A Progressive Hindu Statement on National Coming Out Day

October 11 is celebrated as National Coming Out Day; an annual commemoration and celebration of all those in our communities who are lesbian, gay, bisexual, transgender, queer, and/or intersex. Sadhana Coalition of Progressive Hindus stands firmly against homophobia, transphobia, and bigotry of all kinds, and today we want to reiterate our commitment to fighting for LGBTQI Hindus, LGBTQI people of faith, and all the diverse individuals who are part of LGBTQI communities worldwide.

Broad, capacious, and ever-changing, the wide-ranging beliefs and practices we call Hinduism have long honored various perspectives on gender and sexuality.

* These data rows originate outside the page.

Computed values

BaSeO4 (F-43m) by WC → computed bandgap 3.35 eV
Mg2Br3I (P3m1) by LDA → computed bandgap 2.73 eV
SiC (Cm), +0.8% uniaxial strain along [010] by Tersoff (force field) (remark: doubtful: it relaxed to a cell whose proportions differ from the given one's by over 8%) → strain energy 0.548 meV/atom, σ (uniaxial, tension positive) 1.954 GPa
TiTaGe2Si2 (F222) by PBEsol → V/N 14.9 Å³ per atom
Cs2RbNi3F9 (P63/mmc) by r2SCAN → largest atomic spin magnetic moment 1.740 μB
Ru2CoIrSi8 (R-3m) by PBEsol → average DOS within approximately ±0.4 eV of the Fermi level 0.437 states/eV per atom
TiNb3O8 (Immm) by MACE-MPA-0 (machine-learned potential) → ΔHf -2.74 eV/atom
Cr2Nb2C3 (I4/mmm) by LDA → average DOS within approximately ±0.2 eV of the Fermi level 0.906 states/eV per atom, electron spin polarization in an energy window around EF 9.41 %, largest atomic spin magnetic moment 0.223 μB
fluorite ZrO2 by PBEsol → polycrystalline shear modulus in the Voigt-Reuss-Hill approximation 111.0 GPa, E_Hill 290.8 GPa, energy relative to the P21/c phase 47.93 meV/atom, isotropic Poisson ratio (VRH) 0.310, longitudinal sound velocity vl (polycrystalline) 7.995 km/s; vs experimental value: Young's modulus 200 GPa (cubic, ceramic, 293 K), Poisson's ratio 0.31 (cubic, 298 K); ZrO2 (monoclinic, P21/c): shear modulus 97 GPa (polycrystal, extrapolated to zero porosity); ZrO2 (phase not stated): longitudinal speed of sound 7020 m/s (ceramic, sample density 5.70 g/cm3)
Ga2Al2AsSb3 (P-4m2) by PBEsol → ΔHf -0.14 eV/atom
hexagonal diamond Si (P63/mmc), +0.5% uniaxial strain along [1-100] by PBEsol → lattice parameter a 3.839 Å, cell parameter along the c axis 6.322 Å, mass per unit volume 2.319 g cm⁻³, mean NN distance 2.350 Å, min. Si–1NN distance 2.350 Å, d_max from Si to its first coordination shell 2.367 Å; vs experimental value: unstrained Si (Fd-3m): density 2.33 g/cm³ (bulk); unstrained Si (δ-Si, α-La type, P63/mmc): a = 3.8, c = 6.28 Å (decompressed from β-Si)
Ni2HfSnO6 (R3) by PET-OMat-S (machine-learned potential) → V/N 11.5 Å³ per atom
GaAl3B2As6 (Cm) by LDA → computed bandgap 0.31 eV
Ca2CuO2Cl2 (I4/mmm) by LDA → V/N 14.8 Å³ per atom; vs experimental value: volume 15.99 Å³/atom (diffraction)
Ca2Ir2O5 (Pbam) by LDA (remark: doubtful: it includes the strain energy of another functional's geometry) → ΔHf -1.94 eV/atom
CuMnSb (I-4m2) by PBEsol → net spin moment 0.00 μB/atom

Although homophobia was never completely absent from South Asia, Hindu traditions have acknowledged and celebrated gender and sexual diversity through sacred narratives, iconography, and theology. However, Dr. Ruth Vanita writes that “under colonial rule, what was a minor strain of homophobia in Indian traditions became the dominant ideology,” and today, many conservative Hindu and Hindu nationalist groups portray gender diversity and sexual diversity as foreign and un-Hindu.

Sadhana advisory board member Dr. Anantanand Rambachan writes that the Hindu idea of tritiya-prakriti, the “third nature” or “third sex,” “helps us to … accept such sexual diversity as a natural part of the diversity of the tree of life.” Hindu traditions teach us that irrespective of our gender identity and sexual orientation, the supreme divine reality brahman exists equally in all beings. The Shvetashvatara Upanishad (5:11) tells us that our soul (atman), which is identical to brahman, is beyond distinctions of “woman, man, and third-sex person.” Dr. Rambachan writes that “Homophobia, characterized as it is by fear, hate, and denigration of third sex persons, finds no justification in Hinduism and betrays its most fundamental vision and values.”

Advocacy for LGBTQI rights has been a significant aspect of Sadhana’s own work. Through our Healthy Relationships workshops in partnership with the Caribbean Equality Project and the NYC Commission on Human Rights, we have tackled issues of LGBTQI acceptance and healthy relationships. In recent years, we have come together with a number of other Hindu groups and individuals in Princeton and Washington DC to brainstorm how to build LGBTQI inclusion in Hindu communities.

Our LGBTQI Committee has been brainstorming how Sadhana can be a resource and support to LGBTQI Hindus in the United States. We have begun building a database of Hindu mythic stories, sacred scriptures, traditional practices, and academic texts that portray same sex desire as natural and joyful, and that foreground the lives of tritiya prakriti individuals. We are also working on expanding our service to LGBTQI communities by creating a database of queer-friendly Hindu temples and spaces, priests eager to perform same-sex marriages, and queer community centers for people of South Asian and Indo-Caribbean descent.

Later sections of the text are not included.